Classification of Organic reactions by mechanism

The reaction names above – substitution, elimination, etc, tell you what has happened in the reaction. They do not tell you how the change has occurred – the mechanism by which that particular type of reaction occurred. There are three common types of reaction mechanisms – nucleophilic, electrophilic and neutral (free radical). You will find out what these terms mean later – but when describing an organic reaction, both types of classification – outcome and mechanism – are usually run together. So a description of a reaction type will normally summarise what happens (the outcome) and how it happens (the mechanism).

Question: I have mentioned four reaction outcomes and three reaction mechanisms above – how many full classifications are possible? List them.

It should be obvious (I hope!) that there are twelve possible combinations. If this sounds a lot to memorise, remember that virtually all chemical reactions fall into one of these categories. In organic chemistry some categories are much more important than others. This topic will be developed next year in module CH5008 (Organic Chemistry).


The reaction above is an example of a nucleophilic substitution reaction. This is the most common class of reaction in organic chemistry, so I will use this example for the rest of these notes.

Look again at this reaction scheme to make sure you fully appreciate the information that it is giving you. The scheme is stoichiometric in the precursors and products: The chloro-substituent in the precursor chloromethane has been replaced by a hydroxyl-substituent in the substitution product methanol. This can only happen by breaking the chemical bond between carbon and chlorine and then* creating a new bond between hydroxyl and carbon. (* Misleading, actually. The C-OH bond must form after the C-Cl bond has broken, or at the same time. It cannot form before the C-Cl bond breaks).

Question: Why?

Now look at the mechanistic reaction scheme below. This is exactly the same reaction as above, but is presented in a way to give you information about the way in which the reaction takes place. Again, you need to be able to extract as much information as possible:

[pic] 1. You will notice that I have left out the sodium atoms on either side of the equation arrow. This is because they have little influence in how the reaction works – they have to be present (since hydroxide anion and chloride anion cannot exist without a positive ion to balance charge), but it wouldn’t affect the mechanism much if Na+ were replaced by another metal, such as K+ or Rb+. So they are left out to make the illustration less cluttered. 2. There are two types of arrow in the scheme. The central black one has the same meaning as that on the last page – it tells you that the precursors (on the left) are completely converted to the products (on the right). The red curly arrows indicate electron movement. A double-headed arrow, as in the scheme above shows that two electrons are moving; a single-headed arrow (these are rare) show that only one electron is moving.


Double-headed arrows are more common because a covalent bond contains two electrons. In the scheme above two electrons are moving from HO־ to carbon (forming a new C-OH covalent σ-bond) and, at the same time, two electrons are moving from the C-Cl bond to chlorine. This breaks the C-Cl σ-bond and chlorine breaks away as chloride anion, Cl־. 3. The two curly arrows are concerted, as noted in point 2: the electron-shifts occur at the same time.
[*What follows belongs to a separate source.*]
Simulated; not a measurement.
{"formula": "CdSiN2", "space_group": "Pna2_1", "property": "large polarons", "method": {"name": "r²SCAN, by Fröhlich's model and Feynman's solution of it, from the band masses, the Born charges and the vibrations at Γ", "program": "dft", "known_error": "In our tests on six simple semiconductors and halides, the electrons' coupling lay within 20% of the value that follows from measurements in five (listed by Devreese, arXiv:cond-mat/0004497) and was half of it in CuCl (whose measured phonon we took from memory), and holes, edges of d or f bands and compounds of Pb, Bi or Po weren't tested."}, "notes": ["Masses are in electron masses, at the polar phonons' energy from each band edge, and α is the Fröhlich coupling. The model leaves out short-range forces, which can trap a carrier whatever its α.", "Here k is in the reciprocal vectors of the cell that is given.", "The remaining notes are on the crystal's structure and ground state.", "The gap in r²SCAN is typically 20 to 30% too narrow, by our tests."], "caution": "The crystal's structure or ground state is in some doubt; see the notes after the results.", "values": {"electron_frohlich_coupling": 0.772, "electron_polaron_binding_meV": 60, "electron_polaron_mass_m_e": 0.38, "hole_frohlich_coupling": 1.52, "hole_polaron_binding_meV": 120, "hole_polaron_mass_m_e": 1.6, "mean_longitudinal_polar_phonon_meV": 77}, "structure": {"cell": {"a": 5.379, "b": 6.714, "c": 5.25}, "sites": [["Cd", "4a", 0.0756, 0.1241, 0], ["Si", "4a", 0.0628, 0.6248, 0.0036], ["N", "4a", 0.0375, 0.5801, 0.3303], ["N", "4a", 0.1244, 0.1696, 0.4274]], "relaxed_in": "r²SCAN", "starting_structure": "a calculated one from the Alexandria database"}, "ground_state": {"method": "r²SCAN", "program": "dft", "energy_above_hull_meV_per_atom": 17, "magnetic_order": "none"}, "notes_on_the_results": {"notes": ["ε∞ is 5.25 and ε₀ is 10.7, and 1/ε∞ − 1/ε₀, as a mean over directions, is 0.0970. The longitudinal polar modes that screen most lie between 30 and 125 meV. One mean stands for them only roughly.", "Electrons, at Γ: the conductivity mass is 0.33, and α uses ⟨√m⟩² = 0.33. Summed over the polar modes, α is 0.77, and with a mean phonon of 77 meV the length √(ħ/2mω) is 12.2 Å. The polaron is bound by 60.2 meV, and its mass is 0.38.", "Holes, at the zone-boundary point k = (0, 0.5, 0.5): the conductivity mass is 1.1, and α uses ⟨√m⟩² = 1.3, over 2 bands. Summed over the polar modes, α is 1.52, and with a mean phonon of 77 meV the length √(ħ/2mω) is 6.2 Å. The polaron is bound by 120 meV, and its mass is 1.6. With the band's anisotropy, the coupling is taken to add to the polaron's mass as α = 1.77 would in a round band. The bands' mixing, which is left out, would make the polaron heavier. By direction and band, the masses run from about 0.49 to 4.6 or more, so one mass stands for them only roughly.", "The remaining notes are on the crystal's structure and ground state.", "Learned potentials relaxed some other structures of this formula and put them higher, and DFT didn't calculate them, so one may still be lower."]}, "run_times": {"this_property": ["r²SCAN DFPT Γ-point phonons, permittivity and Born charges with their ground state (16 atoms, 72 k-points, further k-points of its own for the field's response): 54 s on 16 vCPUs (Intel Xeon).", "r²SCAN single point with band energies, 2 runs (16 atoms, 54 k-points, bands at 56 k-points): 27 to 28 s each on 4 vCPUs (AMD EPYC).", "Together these used 18 vCPU-minutes."]}}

Each structure illustrated in a mechanistic sequence is a ‘snapshot’ of electron movement at a particular instant in time. If the electron-pair movements shown in the mechanism above had not been simultaneous, they would have been shown in separate illustrations. Here is a closely-related substitution:

[pic] In this mechanism the electron-pair shifts are not concerted, as they appear in different structures. The C-Cl bond breaks first, and at some later time a new bond forms between HO and C. The reaction has the same outcome, but a different mechanism.